12. Hubert Davis, North Carolina
You can’t beat a national championship appearance in year one, but that’s exactly what Hubert Davis did, replacing Roy Williams at the helm of the Tar Heels program. UNC is my way-too-early number one for next season, so even though Davis is so new to his head coaching career, he’s already one of the top names in the game.
11. Bruce Pearl, Auburn
It’s hard to believe Pearl, who previously coached at Tennessee, has now been coaching in the SEC for 15 seasons. One of the most passionate coaches there is, Pearl got Auburn to as high as number one in the AP Poll last season and has another talented Tigers team heading into 2022-23.
10. Nate Oats, Alabama
In three years with Alabama, Oats has done about what we expected – make NCAA Tournaments. He’s led the Crimson Tide to the past two but did have some struggles last season, falling one win short of 20 for the season.
9. Mick Cronin, UCLA
Cronin was always an underrated coach at Cincinnati for whatever reason. Now, he’s beginning to get UCLA back on the come up and has strengthened his overall resume in the process. Cronin has the perfect blend of recruiting and in-game adjustments and has the Bruins in position to be near the top of the Pac 12 again.

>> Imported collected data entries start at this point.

# A molecule's splitting by DFT for F1-2: La2GaCu10Si5Sb6

Its self-consistent runs, the preliminary ones and those for corrections included. Energies and band edges depend on the cutoff and k-points, and different programs and functionals share no zero. A gap that is reported also takes in k-points off these meshes
| Program | Functional | Cutoff (eV) | Cell | Å³/atom | k-points | Energy (eV) | Band edges on its mesh (eV) | Pressure (GPa) | Largest force (eV/Å) |
| --- | --- | --- | --- | --- | --- | --- | --- | --- | --- |
| Our DFT code | r2scan | 500 | La4Cu20Ga2Si10Sb12 | 18.153 | 7 | −249652.79182 |  | 1.095 | 0.3035 |
| Our DFT code | r2scan | 500 | La4Cu20Ga2Si10Sb12 | 18.398 | 26 | −249652.87181 |  | 0.003 | 0.0035 |
| Our DFT code | r2scan | 500 | La4Cu20Ga2Si10Sb12 | 18.398 | 62 | −249652.90317 |  | −0.006 | 0.0231 |
| Our DFT code | r2scan | 500 | Ga2Cu20Sb12Si10La4 | 33.268 | 16 | −249648.76517 |  | −0.723 | 0.3017 |
| Our DFT code | r2scan | 500 | Ga2Cu20Sb12Si10La4 | 33.268 | 16 | −249648.78320 |  | −0.716 | 0.1380 |
| Our DFT code | r2scan | 500 | H2 | 975.000 | 1 | −31.89127 | −10.8019 0.0807 | 0.000 | 0.0089 |
| Our DFT code | r2scan | 500 | Ga2Cu20Sb12Si10La4H2 | 31.938 | 11 | −249680.61814 |  | −0.680 | 0.2343 |
| Our DFT code | r2scan | 500 | Ga2Cu20Sb12Si10La4 | 33.268 | 11 | −249648.80714 |  | −0.719 | 0.1474 |
| Our DFT code | r2scan | 500 | Ga2Cu20Sb12Si10La4H2 | 31.938 | 11 | −249680.33642 |  | −0.697 | 0.2296 |
| Our DFT code | r2scan | 500 | Ga2Cu20Sb12Si10La4H2 | 31.938 | 11 | −249679.97109 |  | −0.710 | 0.2951 |
| Our DFT code | r2scan | 500 | Ga2Cu20Sb12Si10La4 | 33.268 | 11 | −249648.79072 |  | −0.726 | 0.2995 |
| Our DFT code | r2scan | 500 | Ga2Cu20Sb12Si10La4H2 | 31.938 | 11 | −249680.62956 |  | −0.699 | 0.1912 |
| Our DFT code | r2scan | 500 | Ga2Cu20Sb12Si10La4H2 | 31.938 | 11 | −249680.63061 |  | −0.702 | 0.1777 |
| Our DFT code | r2scan | 500 | Ga2Cu20Sb12Si10La4H2 | 31.938 | 11 | −249680.64855 |  | −0.713 | 0.2404 |
| Our DFT code | r2scan | 500 | Ga2Cu20Sb12Si10La4H2 | 31.938 | 11 | −249680.70205 |  | −0.712 | 0.1477 |
| Our DFT code | r2scan | 500 | Ga2Cu20Sb12Si10La4H2 | 31.938 | 11 | −249680.68522 |  | −0.687 | 0.1466 |
| Our DFT code | r2scan | 500 | Ga2Cu20Sb12Si10La4H2 | 31.938 | 11 | −249680.66168 |  | −0.658 | 0.1422 |
| Our DFT code | r2scan | 500 | Ga2Cu20Sb12Si10La4H2 | 31.938 | 11 | −249680.65461 |  | −0.650 | 0.1409 |
| Our DFT code | r2scan | 500 | Ga2Cu20Sb12Si10La4H2 | 31.938 | 11 | −249680.66382 |  | −0.657 | 0.1440 |
| Our DFT code | r2scan | 500 | Ga2Cu20Sb12Si10La4H2 | 31.938 | 11 | −249680.69000 |  | −0.675 | 0.1522 |
| Our DFT code | r2scan | 500 | Ga2Cu20Sb12Si10La4H2 | 31.938 | 11 | −249680.72996 |  | −0.704 | 0.1687 |
| Our DFT code | r2scan | 500 | Ga2Cu20Sb12Si10La4H2 | 31.938 | 11 | −249680.71481 |  | −0.589 | 0.1853 |
| Our DFT code | r2scan | 500 | Ga2Cu20Sb12Si10La4H2 | 31.938 | 11 | −249680.66346 |  | −0.623 | 0.1944 |
| Our DFT code | r2scan | 500 | Ga2Cu20Sb12Si10La4H2 | 31.938 | 11 | −249680.60989 |  | −0.610 | 0.2377 |
| Our DFT code | r2scan | 500 | Ga2Cu20Sb12Si10La4H2 | 31.938 | 11 | −249680.57590 |  | −0.625 | 0.2395 |
| Our DFT code | r2scan | 500 | Ga2Cu20Sb12Si10La4H2 | 31.938 | 11 | −249680.57935 |  | −0.655 | 0.1945 |
| Our DFT code | r2scan | 500 | Ga2Cu20Sb12Si10La4H2 | 31.938 | 11 | −249680.60331 |  | −0.675 | 0.2287 |
| Our DFT code | r2scan | 500 | Ga2Cu20Sb12Si10La4H2 | 31.938 | 11 | −249680.61274 |  | −0.657 | 0.2441 |
| Our DFT code | r2scan | 500 | Ga2Cu20Sb12Si10La4H2 | 31.938 | 11 | −249680.57495 |  | −0.646 | 0.2180 |
| Our DFT code | r2scan | 500 | Ga2Cu20Sb12Si10La4H2 | 31.938 | 11 | −249680.58423 |  | −0.641 | 0.1357 |
| Our DFT code | r2scan | 500 | Ga2Cu20Sb12Si10La4H2 | 31.938 | 11 | −249680.58402 |  | −0.634 | 0.1335 |
| Our DFT code | r2scan | 500 | Ga2Cu20Sb12Si10La4H2 | 31.938 | 11 | −249680.58568 |  | −0.637 | 0.1311 |
| Our DFT code | r2scan | 500 | Ga2Cu20Sb12Si10La4H2 | 31.938 | 11 | −249680.58779 |  | −0.644 | 0.1305 |
| Our DFT code | r2scan | 500 | Ga2Cu20Sb12Si10La4H2 | 31.938 | 11 | −249680.80640 |  | −0.675 | 0.1445 |
| Our DFT code | r2scan | 500 | Ga2Cu20Sb12Si10La4H2 | 31.938 | 11 | −249680.68256 |  | −0.696 | 0.6979 |
| Our DFT code | r2scan | 500 | Ga2Cu20Sb12Si10La4H2 | 31.938 | 11 | −249680.68167 |  | −0.702 | 0.8936 |
| Our DFT code | r2scan | 500 | Ga2Cu20Sb12Si10La4H2 | 31.938 | 11 | −249680.61246 |  | −0.657 | 0.2430 |
| Our DFT code | r2scan | 500 | Ga2Cu20Sb12Si10La4H2 | 31.938 | 11 | −249680.81082 |  | −0.686 | 0.1432 |
| Our DFT code | r2scan | 500 | Ga2Cu20Sb12Si10La4H2 | 31.938 | 11 | −249680.78302 |  | −0.675 | 0.2554 |
| Our DFT code | r2scan | 500 | Ga2Cu20Sb12Si10La4H2 | 31.938 | 18 | −249680.60066 |  | −0.692 | 0.1888 |
| Our DFT code | r2scan | 500 | Ga2Cu20Sb12Si10La4 | 33.268 | 18 | −249648.79400 |  | −0.716 | 0.1427 |
| Our DFT code | r2scan | 500 | Ga2Cu20Sb12Si10La4H2 | 31.938 | 18 | −249680.56308 |  | −0.629 | 0.1290 |
| Our DFT code | r2scan | 500 | Ga2Cu20Sb12Si10La4H2 | 31.938 | 18 | −249680.80013 |  | −0.682 | 0.1389 |
| Our DFT code | r2scan | 500 | Ga2Cu20Sb12Si10La4H2 | 31.938 | 18 | −249680.75638 |  | −0.666 | 0.2528 |

Further known sources of error: the slab's atoms that were held still.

8. Tom Izzo, Michigan State
Izzo is another difficult coach to rank, given his status as an all-time great. However, like most things, it’s out with the old and in with the new. For Izzo, that just means there are some younger minds ready to take over the sport. But if he can lead the Spartans to a ninth Final Four, we all know who the big dawg is.

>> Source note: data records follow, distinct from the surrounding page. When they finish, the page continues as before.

# Molecular dynamics: survival, melting and thermal motion: SrCoCu3O4, polymorph S185

The nominal charges in SrCoCu3O4 are Sr +2, Co +3, Cu +1 and O -2.

Heating polymorph S185 at 20 K/ps and zero pressure in the learned potential (216 atoms, classical nuclei, and no surface, so a crystal superheats); ± is the standard error over runs, or half the step between readings if larger
run   mean order stays under 0.25 (K)  all atoms flow (K)  run ended (K)
1     1680                             1680                1880, flowing
2     1640                             1680                1840, flowing
3     1720                             1760                1920, flowing
mean  1680 ± 23                        1707 ± 27

The melt less the crystal, both at 1200 K; ± is from five blocks of 8 ps in all, doubled for their correlation, and leaves out slower swings of the melt, which may not have settled in so short a run
enthalpy, the heat of melting (meV/atom)  102 ± 6
change of volume (Å³/atom)                0.20 ± 0.13

A slab of the crystal beside its melt, which began as a third of the box, 40 ps at each temperature after 4 ps of settling; the rise is between the run's first and last 6 ps, so it misses what melted sooner and can be small where the slab has gone; ± is from the enthalpy's scatter, allowing for its correlation; only growth shows that a run is below the melting point, since a slab can stand this long above it
T (K)  enthalpy's rise (% of the heat of melting)  slab's atoms still in place, steadiest element (%)  melt on the lattice (%)
960    -8 ± 5                                      100                                                 4 to 6
1080   -1 ± 5                                      98                                                  6 to 3
1200   2 ± 3                                       83                                                  6 to 3
1320   17 ± 5                                      58                                                  1 to 2
1440   37 ± 7                                      17                                                  2 to 4
1570   14 ± 9                                      2                                                   4 to 3

Fixed temperatures, 50 ps each; ± is from five blocks; the enthalpy is from the crystal at rest; order is 1 at rest, and falls to 0 in a liquid but also where whole layers slide or groups turn; moves are over the last 40 ps, after settling; relaxed is the last frame at 0 K against the start
T set (K)  found (K)  enthalpy (meV/atom)  V (Å³/atom)     mean order  elements' order  atoms beyond 2 Å, 6 Å (%)  relaxed (meV/atom)
300        298        77.7 ± 0.9           14.702 ± 0.016  0.89        0.87 to 0.96     0, 0                       -4.1
525        532        134.4 ± 0.7          14.605 ± 0.020  0.83        0.77 to 0.94     0, 0                       -7.6
750        739        193.5 ± 1.7          14.687 ± 0.017  0.79        0.76 to 0.93     0, 0                       -6.3
1000       980        265.8 ± 3.0          14.632 ± 0.032  0.66        0.55 to 0.90     0, 0                       -3.4
1225       1241       350.8 ± 3.4          14.832 ± 0.038  0.70        0.66 to 0.89     0, 0                       3.3

Straight lines through the runs set at 300 and 525 K, against the temperatures found; within that range the frame from 525 K relaxes to 3.5 meV per atom below that from 300 K
volume expansion (10⁻⁶/K)  -28 ± 7
heat capacity (k/atom)     2.81 ± 0.06

Motion with no defects put in: the thermal factor B at 300 K, which is 8π² times an atom's variance along one direction, among those that kept to one site; and the moves from start to end of 40 ps at 1225 K; D is an upper limit where under two atoms went 6 Å
element  B (Å²)       atoms in B  atoms beyond 2 Å  beyond 6 Å  D (cm²/s)
O        1.46 ± 0.09  96          0 of 96           0           not resolved
Co       0.92 ± 0.07  24          0 of 24           0           not resolved
Cu       1.28 ± 0.05  66          0 of 72           0           not resolved
Sr       1.87 ± 0.53  24          0 of 24           0           not resolved

Wall time and hardware
Molecular dynamics (heating, beside the melt, fixed temperatures, with vacancies) in the learned potential, 216 to 648 atoms, 741681 configurations: 3024 s on one NVIDIA H100 shared with up to 1 other run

7. Kelvin Sampson, Houston
Kelvin Sampson has totally revitalized his career after an ugly fallout at Indiana. In Sampson’s first year at Houston, the Cougars won 13 games. Nine years later and they’re a Final Four contender for a third straight year, after making it in 2021. The future Big 12 program couldn’t have a better man leading the way right now.
6. John Calipari, Kentucky
Why do I have coach Cal at sixth after losing to 15-seed Saint Peter’s in the first round of the NCAA Tournament last March? Because he’s still one of, if not the best recruiter in the game. The Kentucky Wildcats are yet again a preseason favorite to cut down the nets in April.
5. Eric Musselman, Arkansas
Musselman tops my list of the top college basketball coaches who are set to take over for years to come. In an SEC conference with so many great coaches, Musselman’s recruiting and leadership are top-notch. It’s only a matter of time until he leads the Razorbacks to a Final Four and with the team they have this year, it might be as early as 2023.
4. Mark Few, Gonzaga
Mark Few may not have a championship but should be considered in the same tier as the active college basketball coaches who have been fortunate enough to win the title. Gonzaga was once America’s Cinderella, but now college basketball fans wonder if the most dominant program out west over the past decade and a half will ever win the Big Dance. The clock’s ticking, but it shouldn’t diminish all of Few’s accomplishments with that program.
3. Tony Bennett, Virginia
Virginia may have missed the 2022 NCAA Tournament but it shouldn’t diminish Bennett as a coach. He continuously does more with less and has a recent championship to show for it. With Mike Krzyzewski and Roy Williams now both out of the ACC, Bennett is the cream of the crop in the conference.
2. Scott Drew, Baylor
Scott Drew has built Baylor into a yearly contender, winning the national championship in 2021. I thought the Bears would take a step back. They proved me wrong and for that, I have to give Drew his laurels. The Big 12 is in good hands.
1. Bill Self, Kansas
The only active college basketball coach with multiple (official) national championships, Bill Self is officially in a category all by himself. Sure, there are coaches on here who also know how to win in March, but cutting the nets down twice is a tall task. Self is looking for more hardware to keep climbing among the all-time greats.